**TASK DESCRIPTION:** Copy out, from the data below, each line in which the word "magnetization" occurs.

** Opening PROVIDED INFORMATION block **

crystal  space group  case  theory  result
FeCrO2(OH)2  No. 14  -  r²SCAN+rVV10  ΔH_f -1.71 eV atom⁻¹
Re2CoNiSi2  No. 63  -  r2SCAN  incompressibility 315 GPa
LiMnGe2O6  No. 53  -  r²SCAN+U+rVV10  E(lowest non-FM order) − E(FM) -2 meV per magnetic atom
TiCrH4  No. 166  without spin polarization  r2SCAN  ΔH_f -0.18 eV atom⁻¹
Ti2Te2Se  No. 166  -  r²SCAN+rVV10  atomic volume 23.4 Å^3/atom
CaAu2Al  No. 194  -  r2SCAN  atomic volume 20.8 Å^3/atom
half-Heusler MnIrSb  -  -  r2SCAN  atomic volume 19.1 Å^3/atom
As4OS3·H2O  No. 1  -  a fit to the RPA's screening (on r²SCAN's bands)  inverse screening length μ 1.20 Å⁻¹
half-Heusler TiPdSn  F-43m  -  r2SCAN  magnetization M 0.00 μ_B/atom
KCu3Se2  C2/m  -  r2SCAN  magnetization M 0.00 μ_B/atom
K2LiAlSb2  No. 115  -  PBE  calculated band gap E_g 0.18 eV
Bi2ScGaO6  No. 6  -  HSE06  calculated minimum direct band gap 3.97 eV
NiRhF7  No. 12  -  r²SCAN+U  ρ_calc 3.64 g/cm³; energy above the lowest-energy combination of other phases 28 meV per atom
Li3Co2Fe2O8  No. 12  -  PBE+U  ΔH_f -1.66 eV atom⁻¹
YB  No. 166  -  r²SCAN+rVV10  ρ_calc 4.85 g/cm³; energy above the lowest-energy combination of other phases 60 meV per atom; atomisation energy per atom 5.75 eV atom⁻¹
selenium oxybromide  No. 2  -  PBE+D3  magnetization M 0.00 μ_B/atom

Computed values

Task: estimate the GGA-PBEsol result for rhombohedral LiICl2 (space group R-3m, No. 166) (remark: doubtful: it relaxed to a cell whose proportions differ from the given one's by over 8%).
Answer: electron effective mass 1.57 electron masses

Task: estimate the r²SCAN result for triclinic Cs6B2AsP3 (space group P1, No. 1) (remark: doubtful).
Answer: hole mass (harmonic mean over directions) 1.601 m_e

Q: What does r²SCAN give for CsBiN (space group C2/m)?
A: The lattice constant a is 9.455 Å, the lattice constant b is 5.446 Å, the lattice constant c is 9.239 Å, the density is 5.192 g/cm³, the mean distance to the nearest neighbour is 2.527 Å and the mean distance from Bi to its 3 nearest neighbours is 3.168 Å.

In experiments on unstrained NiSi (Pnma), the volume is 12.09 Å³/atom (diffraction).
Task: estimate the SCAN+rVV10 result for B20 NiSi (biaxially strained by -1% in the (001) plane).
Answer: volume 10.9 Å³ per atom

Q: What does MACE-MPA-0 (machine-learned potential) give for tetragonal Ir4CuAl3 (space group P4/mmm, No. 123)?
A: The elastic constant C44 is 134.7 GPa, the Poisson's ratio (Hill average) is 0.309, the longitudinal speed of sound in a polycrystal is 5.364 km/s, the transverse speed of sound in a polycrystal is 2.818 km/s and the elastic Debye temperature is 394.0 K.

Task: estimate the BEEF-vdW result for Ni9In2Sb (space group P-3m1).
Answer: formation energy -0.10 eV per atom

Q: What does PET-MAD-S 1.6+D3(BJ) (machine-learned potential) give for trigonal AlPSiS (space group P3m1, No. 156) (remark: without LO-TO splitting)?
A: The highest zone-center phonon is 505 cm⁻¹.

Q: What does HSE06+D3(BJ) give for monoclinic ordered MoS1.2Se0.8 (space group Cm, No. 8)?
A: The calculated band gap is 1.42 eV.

** Closing PROVIDED INFORMATION block **
** Opening PROVIDED INFORMATION block **

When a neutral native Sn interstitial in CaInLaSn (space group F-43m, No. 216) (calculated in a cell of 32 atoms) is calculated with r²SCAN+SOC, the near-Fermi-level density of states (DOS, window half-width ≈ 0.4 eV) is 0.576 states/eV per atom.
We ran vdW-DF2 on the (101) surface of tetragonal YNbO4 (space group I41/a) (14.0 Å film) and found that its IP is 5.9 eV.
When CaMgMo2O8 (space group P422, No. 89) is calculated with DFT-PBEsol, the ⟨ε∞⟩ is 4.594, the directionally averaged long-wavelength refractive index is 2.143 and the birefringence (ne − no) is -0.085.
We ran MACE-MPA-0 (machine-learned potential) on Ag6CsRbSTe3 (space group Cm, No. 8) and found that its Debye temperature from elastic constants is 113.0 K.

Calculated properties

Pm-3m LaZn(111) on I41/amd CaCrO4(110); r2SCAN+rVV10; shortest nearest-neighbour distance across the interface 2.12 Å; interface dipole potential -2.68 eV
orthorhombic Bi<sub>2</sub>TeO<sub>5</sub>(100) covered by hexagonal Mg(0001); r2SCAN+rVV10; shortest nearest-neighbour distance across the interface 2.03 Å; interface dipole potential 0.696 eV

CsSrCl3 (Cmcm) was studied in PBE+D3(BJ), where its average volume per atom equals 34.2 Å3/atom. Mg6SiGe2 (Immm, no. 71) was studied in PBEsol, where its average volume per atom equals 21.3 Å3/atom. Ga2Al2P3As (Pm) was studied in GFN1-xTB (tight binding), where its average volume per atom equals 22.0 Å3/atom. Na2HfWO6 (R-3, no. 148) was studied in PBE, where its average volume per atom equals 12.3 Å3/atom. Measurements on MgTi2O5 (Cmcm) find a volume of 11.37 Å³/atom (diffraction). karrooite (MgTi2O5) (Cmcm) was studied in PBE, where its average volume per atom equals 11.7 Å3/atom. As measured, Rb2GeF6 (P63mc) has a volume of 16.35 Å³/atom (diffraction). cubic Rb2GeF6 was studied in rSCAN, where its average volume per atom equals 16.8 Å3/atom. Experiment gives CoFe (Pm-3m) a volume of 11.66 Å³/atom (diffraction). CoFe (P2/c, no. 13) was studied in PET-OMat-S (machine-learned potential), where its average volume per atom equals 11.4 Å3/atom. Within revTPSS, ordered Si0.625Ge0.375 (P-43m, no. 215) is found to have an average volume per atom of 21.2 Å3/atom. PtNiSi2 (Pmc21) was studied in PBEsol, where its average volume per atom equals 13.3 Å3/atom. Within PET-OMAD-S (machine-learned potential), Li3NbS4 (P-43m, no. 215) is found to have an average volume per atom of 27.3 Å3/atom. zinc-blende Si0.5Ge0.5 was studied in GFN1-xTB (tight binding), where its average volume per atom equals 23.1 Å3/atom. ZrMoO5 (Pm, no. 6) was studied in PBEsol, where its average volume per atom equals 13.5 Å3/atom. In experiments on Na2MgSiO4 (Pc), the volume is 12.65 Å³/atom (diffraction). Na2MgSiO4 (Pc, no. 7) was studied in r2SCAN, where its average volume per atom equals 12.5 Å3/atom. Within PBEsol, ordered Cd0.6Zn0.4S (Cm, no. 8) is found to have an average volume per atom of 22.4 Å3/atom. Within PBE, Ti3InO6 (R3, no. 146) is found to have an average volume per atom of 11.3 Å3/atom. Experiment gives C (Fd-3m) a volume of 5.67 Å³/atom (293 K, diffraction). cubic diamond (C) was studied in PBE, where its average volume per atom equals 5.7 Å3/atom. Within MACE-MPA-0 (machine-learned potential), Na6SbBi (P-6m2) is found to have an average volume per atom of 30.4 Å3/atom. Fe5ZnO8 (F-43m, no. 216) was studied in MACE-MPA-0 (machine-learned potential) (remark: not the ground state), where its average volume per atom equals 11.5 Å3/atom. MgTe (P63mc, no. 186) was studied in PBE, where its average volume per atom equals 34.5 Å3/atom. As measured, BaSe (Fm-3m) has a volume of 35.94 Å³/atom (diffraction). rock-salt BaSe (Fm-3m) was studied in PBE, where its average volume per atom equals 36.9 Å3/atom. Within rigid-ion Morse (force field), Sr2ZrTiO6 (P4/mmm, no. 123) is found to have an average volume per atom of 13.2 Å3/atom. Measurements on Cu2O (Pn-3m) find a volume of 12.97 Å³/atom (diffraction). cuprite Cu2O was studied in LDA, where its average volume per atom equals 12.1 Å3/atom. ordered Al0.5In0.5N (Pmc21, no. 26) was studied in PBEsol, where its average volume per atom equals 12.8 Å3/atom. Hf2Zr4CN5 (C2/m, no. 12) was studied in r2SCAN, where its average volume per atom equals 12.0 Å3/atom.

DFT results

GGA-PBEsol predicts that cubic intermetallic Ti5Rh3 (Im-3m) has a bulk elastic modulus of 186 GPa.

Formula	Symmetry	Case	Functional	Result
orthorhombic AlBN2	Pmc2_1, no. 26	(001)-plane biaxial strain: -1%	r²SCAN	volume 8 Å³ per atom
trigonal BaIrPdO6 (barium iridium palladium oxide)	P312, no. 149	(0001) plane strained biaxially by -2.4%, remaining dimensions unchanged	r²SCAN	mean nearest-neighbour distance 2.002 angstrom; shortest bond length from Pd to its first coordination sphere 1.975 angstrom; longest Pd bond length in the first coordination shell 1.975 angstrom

** Closing PROVIDED INFORMATION block **
** Opening PROVIDED INFORMATION block **

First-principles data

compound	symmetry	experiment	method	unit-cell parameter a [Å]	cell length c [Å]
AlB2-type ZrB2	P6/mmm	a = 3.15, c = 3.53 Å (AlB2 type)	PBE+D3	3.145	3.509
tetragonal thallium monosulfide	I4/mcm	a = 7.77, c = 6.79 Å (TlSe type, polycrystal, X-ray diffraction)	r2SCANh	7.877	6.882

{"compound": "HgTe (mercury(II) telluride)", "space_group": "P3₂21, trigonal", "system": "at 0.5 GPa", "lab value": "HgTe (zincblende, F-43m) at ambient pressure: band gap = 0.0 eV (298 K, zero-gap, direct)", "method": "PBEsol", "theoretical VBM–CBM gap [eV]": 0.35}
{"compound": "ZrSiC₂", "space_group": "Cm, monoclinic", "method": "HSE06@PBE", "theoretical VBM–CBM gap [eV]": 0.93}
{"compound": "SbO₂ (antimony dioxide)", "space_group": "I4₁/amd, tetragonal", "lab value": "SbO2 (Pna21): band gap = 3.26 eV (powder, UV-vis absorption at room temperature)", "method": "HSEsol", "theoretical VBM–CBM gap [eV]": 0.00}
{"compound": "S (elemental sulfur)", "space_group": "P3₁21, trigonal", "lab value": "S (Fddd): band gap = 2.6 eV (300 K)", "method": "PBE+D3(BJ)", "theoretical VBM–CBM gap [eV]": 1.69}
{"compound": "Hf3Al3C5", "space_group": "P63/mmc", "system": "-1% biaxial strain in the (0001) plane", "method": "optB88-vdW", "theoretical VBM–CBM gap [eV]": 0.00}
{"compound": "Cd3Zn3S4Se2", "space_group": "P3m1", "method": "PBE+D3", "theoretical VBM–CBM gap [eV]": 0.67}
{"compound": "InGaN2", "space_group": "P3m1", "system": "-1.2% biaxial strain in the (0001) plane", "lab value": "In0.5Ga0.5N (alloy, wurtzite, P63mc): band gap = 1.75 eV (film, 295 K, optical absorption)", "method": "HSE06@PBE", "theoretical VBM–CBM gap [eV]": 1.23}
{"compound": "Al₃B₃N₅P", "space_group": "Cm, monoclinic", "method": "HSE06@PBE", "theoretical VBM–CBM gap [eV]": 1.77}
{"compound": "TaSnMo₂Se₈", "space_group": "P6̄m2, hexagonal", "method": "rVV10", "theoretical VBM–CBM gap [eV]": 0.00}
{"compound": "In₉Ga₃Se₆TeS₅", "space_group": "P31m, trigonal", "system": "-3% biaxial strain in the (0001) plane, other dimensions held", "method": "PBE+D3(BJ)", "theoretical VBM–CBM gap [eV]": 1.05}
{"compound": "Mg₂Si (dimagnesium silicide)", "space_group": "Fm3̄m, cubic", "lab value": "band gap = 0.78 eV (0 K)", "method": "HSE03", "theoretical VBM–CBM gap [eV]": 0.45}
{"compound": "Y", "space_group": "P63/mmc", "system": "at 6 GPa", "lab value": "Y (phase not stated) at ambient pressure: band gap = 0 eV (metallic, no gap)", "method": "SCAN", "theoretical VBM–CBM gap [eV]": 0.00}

** Closing PROVIDED INFORMATION block **

**ANSWER AREA:**
half-Heusler TiPdSn  F-43m  -  r2SCAN  magnetization M 0.00 μ_B/atom
KCu3Se2  C2/m  -  r2SCAN  magnetization M 0.00 μ_B/atom
selenium oxybromide  No. 2  -  PBE+D3  magnetization M 0.00 μ_B/atom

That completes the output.